PROVIDED TEXT:
****************************************

[Promotion] Hello, my name is John

Tom Chance tom at acrewoods.net
Mon Feb 27 01:39:49 PST 2006


Ahoy,

On Monday 27 February 2006 09:11, Quim Gil wrote:
> There must be something to learn from i.e. the bicycle industry.
>
> They sponsor and lobby with grassroots assotiations in order to get more
> cycling infrastructures in the cities, they promote mountain bike
> magazines and competitions, they push with corporations in order to get
> more TV minutes of Tour de France, they seduce the Science journalist
> with futuristic prototypes... The battle of 'which city bike is better
> (for me)' is exposed only to the users facing the purchase of a bike,
> the rest of possible users just see more bicicles everywhere.
>
> We could do something similar. Make sure citizens see more free desktops
> everywhere.

I like the idea in general, but do you have any specific courses of action in 
mind? Analogous activities to those of bicycle manufacturers could include 
anything, really, that we do already or have dreamt of doing. The only 
concrete change I can think of is that we'd celebrate deployments of the free 
desktop rather than KDE/GNOME. I'd be *very* happy to do this but I can 
imagine it would be controversial amongst many contributors in the respective 
projects.

In a sense it makes much more sense for us to focus most of our market 
research & promotion efforts on the free desktop first, since a lot of people 
behind large deployments will be asking the 'Free desktop or Windows or 
MacOSX' question before they ask the 'KDE or GNOME' question. The KDE/GNOME 
apps on Windows/MacOSX issue complicates this of course...

****************************************

THINGS TO DO:
1. Using the email on free desktop promotion, explain in one or two sentences why it makes much more sense to focus most market research and promotion efforts on the free desktop first.
2. Answer these questions from the email on free desktop promotion.
(a) Who is exposed to the battle of "which city bike is better (for me)"?
(b) What is the only concrete change that the reply to Quim Gil can think of?
(c) Which issue is said to complicate matters at the end?
3. List the four activities of the bicycle industry described in the passage by Quim Gil that is quoted in the email on free desktop promotion.

RECORDS SHOWN:
****************************************

DFT results

PET-OMat-S (machine-learned potential) run on cubic Co3CdN [Pm-3m], C-for-N substitution (C_N), 1-in-7 replacement finished: energy of substitution = 0.49 eV
HSE06 hybrid DFT run on Zr2N2S [P-3m1], O substituting for N, 1 in 12 (remark: doubtful: it includes the strain energy of another functional's geometry) finished: energy of substitution = -2.20 eV
HSE06 hybrid DFT run on (11-20)-oriented rhombohedral Mo2AlC surface [R3m], 6.0 Å thick finished: WF = 3.84 eV
DFT (PBEsol) run on cubic TiAuAl [F-43m] finished: average volume per atom = 18.4 Å^3/atom
DFT (PBEsol) run on (001)-oriented tetragonal PtNi2 surface [I4_1/amd], 11.0 Å thick finished: mean distance to the closest neighbouring atom = 2.499 angstrom, slab thickness between the outermost nuclei = 9.034 angstrom, smallest interatomic separation = 2.457 angstrom
r2SCAN meta-GGA run on (010)-oriented orthorhombic HfPdSb surface [Pnma], 10.9 Å thick finished: surface energy γ = 1.16 J m⁻²
PET-MAD-S 1.6 (machine-learned potential) run on trigonal Zr5Si3N [P-31m], neutral Zr monovacancy (V_Zr) (17-fold site), 54-atom cell, μi = μi(pure element) finished: formation energy = 4.33 eV
r2SCAN meta-GGA run on tetragonal SrGa6 [P4/mmm], neutral interstitial H (H_i), Sr-rich limit, 28-atom supercell finished: formation energy = 1.67 eV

Simulation summary

| formula | symmetry | system | functional | remark | result |
|---|---|---|---|---|---|
| PtIrGeSi | Pm | biaxially strained by -0.75% in the (010) plane | PBEsol | - | cell volume per atom 15 Å³ per atom |
| BaC4O4 | I41/amd | - | r2SCAN | doubtful | reciprocal of the direction-averaged inverse hole effective mass 2.703 m0 |
| Cs3InF6 | Fm-3m | - | SCAN+rVV10 | - | enthalpy of formation -3.0 eV/atom |
| Cu3InSb2 | Cmcm | - | PET-OMAD-S (machine-learned potential) | without LO-TO splitting | highest-frequency Γ mode without LO–TO splitting 240 cm^-1 |
| VMo3S7Se | P3m1 | - | PBEsol+DMFT | - | highest long-lived on-site d-electron moment in the paramagnetic (PM) phase 0.484 μB; max. instantaneous d moment 1.814 μB; quasiparticle mass enhancement 1/Z 1.446 |
| Mn3C4 | Immm | - | PBEsol | - | average DOS within approximately ±0.2 eV of the Fermi level 0.680 states/eV per atom; spin polarisation near the Fermi level 11.99 % |
| Ge2SnTiO6 | Fm-3m | - | r2SCAN | doubtful | reciprocal of the direction-averaged inverse hole effective mass 1.385 m0 |
| BaSb3 | P21/c | at p = 6 GPa | r2SCAN | - | ρ_calc 6.986 g/cm3; mean NN distance 2.991 Å; min. Ba–1NN distance 3.379 Å; maximum first-shell Ba–neighbour separation r_max 3.598 Å; ΔV/V_0 -20.08 % |
| ordered Hg0.2Zn0.8S0.6Se0.4 | Imm2 | biaxially strained by -2.4% in the (100) plane | r2SCAN | - | energy relative to the unstrained structure 10.09 meV per atom; average in-plane normal stress (+ tensile, − compressive) -3.013 GPa |
| Au7Ag2 | P-31m | - | BEEF-vdW | - | average DOS within approximately ±0.2 eV of the Fermi level 0.264 states/eV per atom |
| Ni7AuAl4 | Pm | - | MACE-MPA-0 (machine-learned potential) | without LO-TO splitting | highest-frequency Γ mode without LO–TO splitting 338 cm^-1 |
| ordered ZrSe1.2Te0.8 | P-3m1 | biaxially strained by +1% in the (0001) plane | r2SCAN+rVV10 | - | average DOS within approximately ±0.4 eV of the Fermi level 0.238 states/eV per atom; energy relative to the unstrained structure 1.561 meV per atom; average in-plane normal stress (+ tensile, − compressive) 0.975 GPa |
| Sc5Co4Sn | P4/mmm | - | PBEsol | - | bulk modulus B 111 GPa |
| Pb2Zr3O8 | C2/m | +1% biaxial strain in the (010) plane | MN12-SX | - | calculated direct band gap 4.773 eV |
| MnRh3O8 | R-3m | - | GAM | doubtful | reflectance at 589 nm 23.09 %; index of refraction n for 589 nm light 2.550; extinction coefficient at 589 nm 0.812; index of refraction n for 193 nm light 1.338; extinction coefficient at 193 nm 2.052 |
| ordered In0.5Ga0.25Al0.25As | P3m1 | - | PBEsol | - | bulk modulus B 61 GPa |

****************************************

ANSWERS TO THE TASKS:
1. Many of the people behind large deployments will ask the "Free desktop or Windows or MacOSX" question before they ask the "KDE or GNOME" question.

2.
(a) Only the users facing the purchase of a bike.
(b) Celebrating deployments of the free desktop rather than KDE/GNOME.
(c) The issue of KDE/GNOME apps on Windows/MacOSX.

3.
- Sponsoring and lobbying with grassroots associations to get more cycling infrastructure in the cities
- Promoting mountain bike magazines and competitions
- Pushing with corporations to get more TV minutes of Tour de France
- Seducing the Science journalist with futuristic prototypes